Baubau is a city on the island of Buton, Southeast Sulawesi. Its strategic location makes the city play a major role in the national shipping lanes and has developed as a center of population activity, especially in the trade and service sectors. Baubau City also has a fairly high marine activity with abundant marine products.
With their main livelihood as fishermen, the people of Baubau City depend on the sea. No wonder, the local community has a variety of traditional rituals related to the sea. One of them is Haroana Andala Ritual or the traditional sea party.
This ritual is a thanksgiving event for the fishing community, Bone-Bone village, Baubau City for the abundance of God's blessings that they get from the sea. In addition, this ritual is also a form of prayer to God to increase the abundance of fishermen when they go to sea.
When the Haroana Andala ritual is held, the fishing community gathers on the edge of the sea. The ritual begins with the reading of prayers and mantras, led by local traditional elders.
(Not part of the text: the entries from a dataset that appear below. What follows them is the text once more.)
Mo 11.11 2.758 3.607
Mo 12.695 5.503 3.558
Mo 4.763 8.233 3.551
Mo 14.271 8.233 3.558
Mo 15.857 10.979 3.608
S 1.61 0.908 5.092
S 4.742 0.92 5.093
S 3.184 3.665 5.097
S 6.315 3.681 5.096
S 4.763 6.4 5.097
S 7.919 6.422 5.093
S 11.099 6.418 5.103
S 14.282 6.407 5.111
S 6.363 9.141 5.092
S 9.515 9.159 5.086
S 12.681 9.158 5.103
S 11.217 0.85 5.157
S 7.84 0.963 5.152
S 9.43 3.718 5.151
S 12.763 3.709 5.167
S 15.86 9.071 5.167
Pd 9.532 0.089 6.488
Pd 11.032 2.69 6.487

A slab (Mo16Pd2S32), relaxed in PBEsol:
50
Lattice="12.5632 0 0 6.2816 10.8801 0 0 0 21.3849" pbc="T T F"
S 1.579 0.915 1.933
S 4.718 0.906 1.933
S 3.131 3.63 1.941
S 6.281 3.627 1.936
S 7.856 6.341 1.934
S 4.704 6.354 1.941
S 6.278 9.055 1.933
S 9.431 9.062 1.933
S 7.873 0.898 1.999
S 10.974 0.918 2.03
S 9.441 3.613 1.999
S 12.538 3.617 1.996
S 10.997 6.343 1.952
S 14.127 6.351 1.952
S 12.569 9.065 1.952
S 15.7 9.094 1.996
Mo 3.146 0 3.489
Mo 1.58 2.721 3.516
Mo 4.706 2.723 3.493
Mo 7.826 2.735 3.524
Mo 6.277 5.443 3.493
Mo 12.568 5.449 3.523
Mo 15.703 5.441 3.504
Mo 9.415 5.455 3.514
Mo 4.716 8.151 3.516
Mo 7.855 8.155 3.489
Mo 10.993 8.16 3.506
Mo 14.129 8.151 3.523
Mo 6.321 10.857 3.499
Mo 12.547 10.879 3.514
Mo 10.999 2.731 3.58
Mo 15.698 10.869 3.58
S 11.119 0.834 5.125
S 1.596 0.898 5.058
S 4.693 0.912 5.058
S 7.75 0.959 5.121
S 3.153 3.629 5.063
S 6.248 3.646 5.063
S 9.326 3.688 5.122
S 12.645 3.678 5.14
S 4.716 6.335 5.063
S 14.142 6.342 5.078
S 7.839 6.359 5.058
S 10.988 6.354 5.07
S 6.302 9.048 5.058
S 15.701 8.97 5.139
S 9.42 9.068 5.051
S 12.554 9.067 5.07
Pd 9.433 0.082 6.423
Pd 10.928 2.67 6.424

A slab (Mo16Pd2S32), relaxed in rev-vdW-DF2:
50
Lattice="12.6803 0 0 6.3402 10.9815 0 0 0 21.5842" pbc="T T F"
S 1.592 0.922 1.959
S 4.761 0.915 1.96
S 7.942 0.907 2.019
S 9.525 3.65 2.019
S 3.162 3.663 1.966
S 6.339 3.661 1.961
S 12.658 3.652 2.017
S 4.748 6.412 1.966
S 7.928 6.401 1.96
S 11.099 6.403 1.975
S 14.26 6.409 1.975
S 6.338 9.142 1.959
S 9.517 9.147 1.96
S 12.684 9.15 1.975
S 15.847 9.175 2.017
S 11.08 0.924 2.05
Mo 3.175 0 3.525
Mo 1.595 2.746 3.548
Mo 4.751 2.748 3.529
Mo 6.336 5.493 3.529
Mo 9.503 5.506 3.547
Mo 15.849 5.492 3.539
Mo 4.76 8.227 3.549
Mo 7.928 8.231 3.525
Mo 11.095 8.236 3.539
Mo 6.377 10.96 3.535
Mo 12.664 10.98 3.547
Mo 7.901 2.76 3.556
Mo 11.102 2.757 3.608
Mo 12.685 5.5 3.554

After reading the prayer, several youths lift a small raft made of several bamboo sticks with a size of about three meters. Inside the raft there are various kinds of food, including sticky rice, several cigarettes, grilled fish, several kinds of traditional cakes, and two chickens, namely a rooster and a hen.
Then, the raft is placed on two small boats and immediately taken to the middle of the ocean which are followed by the community using fishing boats. After arriving in the middle of the ocean, the people float the two rafts.
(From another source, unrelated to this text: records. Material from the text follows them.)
Relaxed structures: amorphous Si68H32 at 2.124 g/cm³

A learned potential made each cell by melting and quenching, and DFT then relaxed it at 0 K.

A cell of the glass, at a fixed density (H42Si89), relaxed in r2SCAN+rVV10:
131
Lattice="12.5724 0 0 0 12.5724 0 0 0 12.5724" pbc="T T T"
Si 3.379 6.907 0.036
Si 9.718 9.672 0.091
Si 10.504 6.182 0.244
Si 3.592 0.354 0.279
Si 9.373 4.208 0.707
Si 6.226 3.494 0.8
Si 11.914 9.289 0.779
Si 4.093 2.582 0.972
Si 12.194 0.129 1.092
Si 0.073 2.415 1.369
Si 2.369 9.905 1.416
Si 1.827 12.152 1.639
Si 1.861 6.203 1.691
Si 7.184 6.93 1.731
H 5.773 7.409 1.88
Si 10.896 7.572 2.013
Si 8.815 8.651 2.039
H 6.669 11.823 2.098
Si 8.11 12.228 2.054
Si 4.555 10.427 2.152
Si 2.181 2.724 2.31
Si 7.846 3.464 2.387
Si 11.112 3.831 2.354
Si 11.571 10.882 2.481
H 5.351 9.314 2.716
Si 1.749 8.252 2.881
H 4.537 11.618 3.049
Si 9.296 10.592 3.242
Si 2.434 4.71 3.377
Si 11.584 5.839 3.41
Si 8.124 1.482 3.51
H 10.48 3.051 3.474
Si 7.712 5.481 3.509
Si 1.923 0.86 3.633
H 4.812 2.907 3.877
H 6.635 8.218 4.126
Si 0.389 9.831 4.08
H 5.775 10.488 4.383
Si 3.412 8.114 4.533
Si 4.317 4.098 4.628
Si 9.695 5.779 4.715
H 1.454 10.712 4.662
Si 0.774 5.326 4.822
Si 12.362 1.012 4.924
Si 3.842 0.493 4.962
Si 6.253 0.996 4.98
H 3.39 9.54 4.989
Si 9.929 1.736 5.057
Si 5.647 7.592 5.057
Si 6.181 5.331 5.232
H 12.102 12.129 5.159
H 3.803 11.609 5.278
Si 6.51 11.308 5.369
Si 8.684 10.698 5.517
H 0.211 4.219 5.642
Si 2.085 6.852 5.981
Si 11.684 9.325 5.985
Si 9.504 3.899 6.115
Si 10.176 7.494 6.218
H 3.443 1.126 6.256
H 0.246 1.519 6.257
H 1.1 7.744 6.601
Si 9.472 0.048 6.682
H 1.985 3.139 6.691
Si 3.388 3.645 6.744
H 3.078 8.89 6.91
Si 8.496 8.838 7.028
H 0.123 8.989 7.022
Si 6.682 2.07 7.087
Si 7.333 4.334 7.093
Si 6.201 8.305 7.191
H 10.801 6.638 7.274
H 1.438 12.199 7.342
Si 5.685 10.542 7.368
H 4.233 10.845 7.413
Si 11.077 11.156 7.359
H 12.412 3.643 7.534
Si 3.29 5.785 7.649
Si 10.973 3.509 7.863
Si 4.676 2.317 8.134
H 10.747 2.066 8.198
Si 2.52 9.257 8.224
H 12.239 11.598 8.171
H 0.317 6.105 8.277
Si 8.113 0.768 8.517
H 1.248 8.551 8.536
Si 2.102 11.49 8.468
Si 5.105 6.845 8.691
Si 9.739 9.891 8.724
H 11.468 7.421 8.877
H 0.425 1.836 8.963
Si 3.756 0.435 9.062
Si 1.485 5.677 9.094
Si 6.596 11.682 9.176
Si 6.742 5.304 9.41
H 9.239 5.667 9.437
H 1.227 4.268 9.507
H 7.013 8.385 9.452
H 5.129 12.373 9.642
Si 10.358 4.724 9.727
H 5.067 9.754 9.68
H 8.922 10.736 9.654
Si 4.044 8.666 9.836
Si 10.989 8.371 9.904
Si 5.441 3.474 10.002
H 11.526 5.535 10.171
Si 0.617 1.691 10.433
Si 1.096 10.99 10.54
H 10.813 12.113 10.592
Si 8.771 1.276 10.838
Si 2.831 1.367 10.919
Si 7.239 8.507 10.919
Si 1.523 6.875 11.107
Si 0.312 8.896 11.196
Si 6.909 10.821 11.346
Si 12.072 12.437 11.316
Si 10.118 3.128 11.393
Si 3.613 3.464 11.429
H 2.6 4.551 11.357
Si 9.371 7.714 11.387
H 2.305 11.284 11.365
Si 6.675 2.119 11.485
H 5.875 0.859 11.642
H 6.153 7.786 11.643
Si 12.419 3.317 11.85
Si 3.605 9.161 12.11
H 4.512 5.996 12.251
Si 8.736 11.881 12.338
Si 7.416 5.431 12.386
Si 0.216 5.565 12.536
Si 4.966 10.996 12.551

A cell of the glass, at a fixed density (H42Si89), relaxed in r2SCAN+rVV10:
131
Lattice="12.5724 0 0 0 12.5724 0 0 0 12.5724" pbc="T T T"
Si 5.166 4.527 0.069
Si 7.508 4.828 0.092
Si 4.024 6.637 0.326
H 6.86 2.327 0.372
Si 5.714 12.106 0.425
Si 9.36 3.411 0.526
Si 11.548 8.327 0.478
Si 0.659 9.906 0.453
Si 7.748 9.131 0.606
Si 2.174 2.164 0.8
Si 11.292 4.709 0.811
Si 12.331 12.014 0.966
H 9.227 12.145 1.158
H 8.394 10.298 1.264
Si 0.015 2.87 1.423
H 2.286 0.874 1.531
Si 4.037 3.217 1.651
H 0.654 12.54 2.033
H 7.793 1.309 2.077
H 4.9 2.063 2.051
Si 7.916 5.888 2.125
Si 10.338 11.918 2.124
H 1.599 6.82 2.204
Si 4.606 7.362 2.403
Si 6.867 7.935 2.405
Si 8.762 2.37 2.495
Si 10.2 5.814 2.55
H 9.372 8.615 2.544
Si 1.54 9.754 2.622
Si 5.332 11.255 2.594
Si 10.752 8.047 2.667
H 10.151 10.588 2.736
Si 3.802 9.474 2.893
H 3.079 0.778 3.298
H 6.006 3.381 3.326
Si 7.35 4.01 3.389
H 0.043 5.44 3.37
Si 1.456 5.919 3.38
H 0.903 8.665 3.408
H 1.202 10.994 3.363
Si 3.018 4.174 3.532
H 8.362 10.474 3.48
Si 10.173 1.027 3.748
Si 12.157 2.339 3.663
Si 6.986 9.95 3.658
H 7.377 0.186 4.031
Si 4.114 0.041 4.069
Si 4.552 5.846 4.162
H 11.325 3.605 4.332
H 5.948 5.348 4.335
H 3.878 9.44 4.399
H 0.183 12.28 4.399
Si 10.286 4.77 4.596
H 11.413 10.394 4.631
H 4.978 1.027 4.754
Si 11.14 8.95 4.794
Si 1.545 2.885 4.931
H 3.357 11.809 5.066
Si 8.336 0.39 5.171
H 9.735 8.756 5.247
H 4.559 3 5.258
Si 8.248 4.228 5.496
H 11.089 5.619 5.48
Si 1.719 6.693 5.595
H 7.116 7.079 5.563
H 5.488 11.604 5.742
Si 6.427 10.445 5.859
Si 0.132 12.314 5.892
Si 4.021 6.839 6.145
H 10.62 2.255 6.19
Si 7.451 2.26 6.368
Si 1.073 4.609 6.442
Si 12.405 7.801 6.389
H 0.243 10.937 6.427
H 11.405 6.698 6.528
Si 8.643 11.044 6.465
Si 5.183 2.891 6.609
H 12.162 4.524 6.591
Si 7.394 6.056 6.636
H 2.203 10.029 6.585
Si 1.613 1.351 6.679
Si 10.999 1.012 6.938
Si 5.06 8.843 6.874
H 9.401 8.362 7.186
Si 5.264 5.195 7.283
H 10.674 10.273 7.372
H 6.269 12.564 7.608
Si 3.18 9.883 7.707
Si 3.614 1.506 7.795
Si 8.52 7.535 8.052
Si 9.24 0.045 8.157
Si 0.038 1.668 8.45
Si 8.175 2.073 8.55
Si 6.565 8.618 8.623
Si 1.569 4.451 8.695
Si 12.482 8.172 8.698
Si 3.683 11.926 8.731
Si 11.231 10.129 8.761
Si 5.934 12.32 9.043
Si 2.082 8.519 9.315
Si 12.558 12.025 9.387
H 7.148 5.024 9.508
Si 4.807 5.48 9.506
Si 2.811 2.724 9.636
Si 12.031 3.856 9.559
Si 2.621 6.255 9.682
Si 9.673 3.305 9.794
Si 11.624 6.297 9.832
Si 7.154 10.512 9.829
Si 6.413 1.777 10.079
Si 9.453 6.961 10.099
Si 5.693 7.412 10.348
Si 10.412 12.371 10.272
Si 9.456 10.313 10.361
Si 2.108 11.88 10.449
Si 8.277 5.048 10.489
Si 4.809 3.444 10.598
H 12.405 3.64 10.997
Si 1.582 1.459 11.21
Si 2.277 9.72 11.32
H 6.771 7.215 11.379
Si 9.636 1.675 11.54
Si 9.543 8.538 11.827
Si 4.34 8.689 11.765
Si 2.039 5.872 11.928
Si 6.123 10.137 11.903
Si 7.279 1.138 12.147
H 2.098 4.38 12.103
Si 12.326 6.37 12.072
Si 11.976 1.347 12.271
H 4.446 0.188 12.517

A cell of the glass, at a fixed density (H42Si89), relaxed in r2SCAN+rVV10:
131
Lattice="12.5724 0 0 0 12.5724 0 0 0 12.5724" pbc="T T T"
Si 8.676 8.724 0.284
Si 5.481 9.676 0.621
Si 11.34 10.59 0.607
Si 6.699 7.675 0.903
Si 0.739 11.79 0.935
H 12.284 7.194 1.084
Si 3.205 9.345 1.06
Si 2.531 5.442 1.235
Si 7.65 2.254 1.256
Si 11.78 5.843 1.476
Si 12.15 1.084 1.655
Si 4.234 3.95 1.718
Si 4.38 0.006 1.928
H 7.728 3.541 2
H 8.551 6.031 2.043
Si 9.959 9.363 2.081
Si 3.504 7.33 2.172
Si 3.224 1.985 2.329
H 0.583 9.065 2.282
Si 2.534 11.206 2.295
H 10.647 8.097 2.442
Si 6.218 11.22 2.356
Si 7.856 0.354 2.524
H 9.864 4.048 2.508
Si 9.829 5.535 2.629
Si 0.851 4.759 2.691
Si 5.757 6.909 2.835
Si 10.212 0.633 2.873
Si 0.936 2.453 2.896
H 10.031 1.984 3.52
Si 5.444 4.708 3.545
H 12.104 7.458 3.679
Si 0.432 8.633 3.704
H 8.484 4.244 4.168
Si 2.434 7.535 4.202
Si 9.129 10.064 4.179
Si 6.807 10.303 4.379
Si 7.244 3.517 4.497
Si 2.059 11.309 4.631
Si 7.515 1.217 4.682
Si 3.836 2.042 4.692
Si 1.74 5.421 4.725
Si 6.267 8.118 4.681
Si 10.572 11.8 4.655
Si 10.17 5.943 4.912
Si 0.346 2.073 5.11
H 9.502 8.909 5.05
Si 12.48 10.463 5.068
H 11.631 1.339 5.229
Si 3.759 4.314 5.171
H 11.102 4.836 5.249
H 10.822 7.216 5.273
H 7.354 7.534 5.514
Si 4.164 8.078 5.604
Si 2.195 0.828 5.691
H 8.939 5.836 5.735
Si 5.539 0.969 5.827
H 0.176 3.328 5.879
H 6.97 3.801 5.941
H 0.826 5.447 5.901
H 9.661 3.352 6.008
Si 9.25 0.506 6.117
H 6.594 5.874 6.146
Si 3.517 10.236 6.114
Si 5.586 11.275 6.141
H 0.127 12.125 6.626
H 4.193 7.092 6.708
H 12.021 8.008 6.993
H 10.224 10.687 6.956
H 9.843 8.067 7.134
Si 12.425 9.431 7.17
Si 9.739 2.576 7.294
H 2.269 7.77 7.313
H 6.329 11.021 7.403
H 1.375 3.944 7.471
Si 4.169 4.572 7.455
Si 6.42 5.332 7.51
H 10.601 5.626 7.558
Si 2.083 9.213 7.648
H 7.214 3.942 7.877
H 5.319 8.94 7.905
Si 0.203 0.063 8.042
Si 2.383 0.837 8.019
H 3.265 5.614 8.001
Si 9.577 11.575 7.976
Si 5.691 1.443 8.129
Si 7.724 2.486 8.408
Si 10.8 4.43 8.442
Si 0.505 4.224 8.636
Si 9.61 7.936 8.595
Si 10.777 0.902 8.716
Si 3.748 2.657 8.734
H 7.15 9.747 8.709
H 4.051 7.089 8.777
H 5.853 0.173 8.894
Si 7.874 6.38 8.986
H 2.016 7.047 9.093
Si 4.694 8.375 9.134
Si 11.904 10.684 9.098
Si 8.535 9.942 9.22
H 0.704 3.102 9.605
Si 0.933 6.26 9.708
Si 2.902 11.921 9.731
Si 2.9 9.634 9.761
Si 11.422 7.397 10.068
H 5.607 10.713 10.111
H 4.207 12.449 10.214
Si 6.39 7.524 10.33
Si 8.056 2.653 10.644
Si 10.532 5.314 10.668
Si 11.746 0.69 10.812
Si 3.178 3.414 10.904
Si 8.254 5.002 10.866
H 7.234 8.58 10.953
Si 12.1 9.414 11.203
Si 1.353 0.028 11.369
Si 8.375 10.623 11.435
Si 6.055 11.109 11.477
Si 1.693 5.085 11.591
H 1.901 7.506 11.711
Si 1.838 8.996 11.712
Si 6.252 2.246 12.018
Si 6.399 5.948 11.976
Si 10.017 12.157 12.03
Si 5.004 4.126 12.138
H 9.528 7.735 12.118
Si 12.082 4.523 12.165
Si 4.849 0.425 12.257
Si 2.759 1.623 12.31
Si 9.378 1.821 12.375
Si 11.569 2.347 12.401

A cell of the glass, at a fixed density (H42Si89), relaxed in r2SCAN+rVV10:
131
Lattice="12.5724 0 0 0 12.5724 0 0 0 12.5724" pbc="T T T"
Si 2.56 8.763 0.125
Si 4.013 2.543 0.265
Si 4.816 8.004 0.313
Si 0.237 8.626 0.332
Si 10.493 10.981 0.294
H 1.063 5.946 0.849
Si 7.909 1.341 0.977
Si 2.049 1.375 0.983
Si 0.112 10.852 1.088
Si 10.943 3.28 1.239
Si 4.859 5.847 1.161
Si 7.017 4.99 1.293
Si 8.512 11.679 1.253
Si 8.86 6.423 1.425
Si 5.69 1.703 1.66
H 2.509 4.278 1.841
Si 4.774 12.182 1.832
Si 10.854 5.414 2.123
H 8.064 9.345 2.103
Si 0.318 2.423 2.153
Si 12.322 7.257 2.204
Si 5.044 8.938 2.434
Si 9.123 2.57 2.494
Si 2.705 9.034 2.465
H 0.915 3.698 2.659
Si 2.781 0.12 2.805
Si 3.277 5.127 2.792
Si 8.766 8.247 2.82
Si 1.365 10.854 3.024
Si 6.109 10.867 3.129
Si 7.472 3.994 3.299
Si 1.823 6.979 3.3
Si 8.312 11.627 3.55
Si 10.95 8.597 3.591
Si 5.889 2.427 3.823
Si 9.733 0.959 4.029
Si 0.291 1.568 4.318
Si 5.25 7.644 4.319
Si 3.865 3.438 4.433
Si 11.089 4.966 4.397
H 4.683 6.257 4.359
H 8.916 10.522 4.354
Si 12.25 10.307 4.497
Si 2.577 1.424 4.685
Si 7.555 7.529 4.685
H 10.704 7.916 4.897
H 3.986 11.78 4.949
Si 7.347 1.004 5.038
H 11.642 6.218 4.973
Si 7.537 5.289 5.212
Si 5.188 10.932 5.195
Si 12.425 3.461 5.526
Si 11.893 12.358 5.461
Si 1.564 7.087 5.613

After the floating event was over, the people of Bone-bone Village visited the old tomb, which is located in Wara Village, Lakudo District, Central Buton Regency. The old tomb is the tomb of Andi Mamuju, a fisherman from Bone Regency, South Sulawesi. He is known as the first person to teach how to fish to the people of Bone-bone village.
After praying at the grave, the community then returned to their respective homes. This ritual that has been going on for hundreds of years is still being held by the people of the Bone-Bone village to preserve local customs and as a place for cultural tourism.